If you know anything about geology, you’ve probably heard of the Geological Column. It is a non-existent extrapolation of all the rock layers of earth from top to bottom based on how geologists believe they fit together. Nowhere on the planet can all these layers be found together one on top of the other. Scientists have put the Geological Column together by analyzing different layers of rock all over the earth and fitting them into a hypothetical Geological Column where they seem to fit best. They do this based on the type of rock a particular layer is made of, what kind of rock the layers above and below it are, what kinds of fossils they tend to find in those rock layers, and if all else fails, they date it with radiometric dating. But trusting this extrapolated column of “earth’s geological history” presents a major problem when you look at what’s between these layers of rock.
Rock layers are believed to form over a long period of time one on top of the other with each layer usually representing hundreds of millions of years. As already mentioned, nowhere on earth can all of the layers in the Geological Column shown in textbooks actually be found. Scientists believe and state that this is because of erosion washing the missing layers away.
This is a difficult issue though, because it means that erosion has to be very particular about what rock layers it completely erodes away and what layers it leaves behind. You can visit two different locations within miles of each other and find millions of years worth of sediment completely missing in one place and present in another. It’s as if nature neatly carved away millions of years of accumulated rock in one small section and missed the same sediment formation just a few miles away.
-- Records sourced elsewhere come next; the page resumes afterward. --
AlCu4 [R-3m, no. 166], applied [0001]–[11-20] shear of +1.8% / LAK / density of states within about 0.2 eV of the Fermi level 0.301 states/eV per atom
C6H4BBrO2 [C2/c], -1.5% biaxial strain in the (001) plane / TASK (remark: doubtful) / hole mass (harmonic mean over directions) 3.377 m_e
MgZrPt4Ga2 [Amm2], +2% biaxial strain in the (001) plane / r²SCAN / density of states within about 0.2 eV of the Fermi level 0.344 states/eV per atom / energy relative to the unstrained cell 8.171 meV/atom / mean in-plane stress, positive in tension 3.996 GPa
CdPd3 [Pm-3m, no. 221], using the Pd3In cell parameters / LAK (remark: doubtful) / mean Fermi velocity 3.219 10⁵ m/s
CoPt5 [Cmmm] / PBEsol / formation energy -0.05 eV per atom
CaSr2O2I2 [C2/m, no. 12] / MACE-MPA-0 (machine-learned potential) / volume 27.8 Å³ per atom
Al10Cu2Au3Pt [Amm2, no. 38] / EAM (force field) (remark: doubtful: it relaxed to a cell whose proportions differ from the given one's by over 8%) / shear modulus (Hill average) 34.55 GPa / Young's modulus (Hill average) 93.17 GPa / Poisson's ratio (Hill average) 0.348 / longitudinal speed of sound in a polycrystal 4.397 km/s / transverse speed of sound in a polycrystal 2.121 km/s / elastic Debye temperature 281.8 K
Ag2CdSnSe2Te2 [C2] / r²SCAN / volume 30.8 Å³ per atom
Tl4MnSnF12 [R-3m], +1% biaxial strain in the (0001) plane / PBEsol / volume 17.3 Å³ per atom
NbLi7 [Fm-3m] / HISS / calculated band gap 0.00 eV
stannite ZnCu2SiTe4, biaxial ε∥ = +1.6%, (001) plane / PBEsol / volume 26.3 Å³ per atom
Cu5Pt3 [Cmmm, no. 65] / PET-MAD-S 1.6 (machine-learned potential) / formation energy -0.16 eV per atom
monoclinic Ag2CO3, uniaxially strained by -0.75% along [100] / BEEF-vdW / mean electron effective mass 0.70 electron masses
C2H2N4O12 [P2_1/c, no. 14], (010) plane strained biaxially by +2.4%, remaining dimensions unchanged / rVV10 (remark: doubtful) / hole mass (harmonic mean over directions) 4.529 m_e
TiHf3P4 [P2/c, no. 13] / MACE-MPA-0 (machine-learned potential) (remark: without LO-TO splitting) / highest zone-center phonon frequency 347 cm⁻¹
CuBC4N4 [P-43m, no. 215], biaxial ε∥ = +2%, (110) plane / HSE06 / density 1.819 g/cm³ / mean distance to the nearest neighbour 1.280 Å / shortest distance from C to its first shell of neighbours 1.152 Å / longest distance from C to its first shell of neighbours 1.153 Å / strain normal to the (110) plane -2.791 % [experiment: unstrained CuBC4N4 (P-43m): density = 1.849 g/cm³ (from X-ray cell)]
Fe6ScGe4 [R-3m, no. 166], 120° spin structure / PBEsol / density of states within about 0.4 eV of the Fermi level 1.228 states/eV per atom / largest spin moment on one atom 1.423 μB / energy relative to the parallel start 157.6 meV per Fe atom
Pt3Sn2S5Se5 [P3m1, no. 156] / rev-vdW-DF2 / density of states within about 0.4 eV of the Fermi level 0.191 states/eV per atom
Pt2VHfSe8 [P2/m, no. 10], spin-unpolarized / r²SCAN+D3(BJ) / volume 22.3 Å³ per atom
Cu3AgCo [R3m, no. 160] / BEEF-vdW / formation energy 0.17 eV per atom
BiFeO4 [I4_1/a, no. 88], 6 GPa / HSE12 (remark: doubtful: the result may owe much to the strain of another method's geometry) / largest spin moment on one atom 3.167 μB
CoTi3Hf3SeS [P-6, no. 174], (0001) plane strained biaxially by +1.6%, remaining dimensions unchanged / r²SCAN+SOC / density of states within about 0.2 eV of the Fermi level 0.572 states/eV per atom / energy relative to the unstrained cell 8.778 meV/atom / mean in-plane stress, positive in tension 4.954 GPa
MoWGe4 [Cmmm] / WC / density of states within about 0.2 eV of the Fermi level 0.260 states/eV per atom
V2CO [P6_3/mmc, no. 194] / HSE06 / density of states within about 0.2 eV of the Fermi level 0.333 states/eV per atom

The Grand Canyon is a great example of this. There is about 250 millions years worth of sediment completely missing from where it should be, according to the Geological Column. The layers of earth are stacked up one on top of the other and yet in the very middle of this, expected layers simply aren’t there. Evolutionists and uniformitarianists (people who believe the earth is billions of years old and that all these layers of rock represent ages of the earth and hundreds of millions of years of time) blame this on erosion. It might be better to call it “selective erosion” because it had to have wiped out millions of years worth of sediment in some locations and left it entirely untouched in others. This is extremely inconvenient and also not very likely, especially across short distances where this phenomenon is very clearly noticeable.
Making matters that much worse for geologists is that many of the rock layers they study have extremely smooth lines between them, as if someone piled the different sediments up and neatly flattened them together without any erosion at all taking place between them. All across the planet, layers of sediment can be found neatly laid down with a clean straight line between them. This should NOT be the case if you believe in millions of years of time having laid these sediments down. Erosion and time should have made the tops of each layer very messy and wavy, not clean and straight like they are.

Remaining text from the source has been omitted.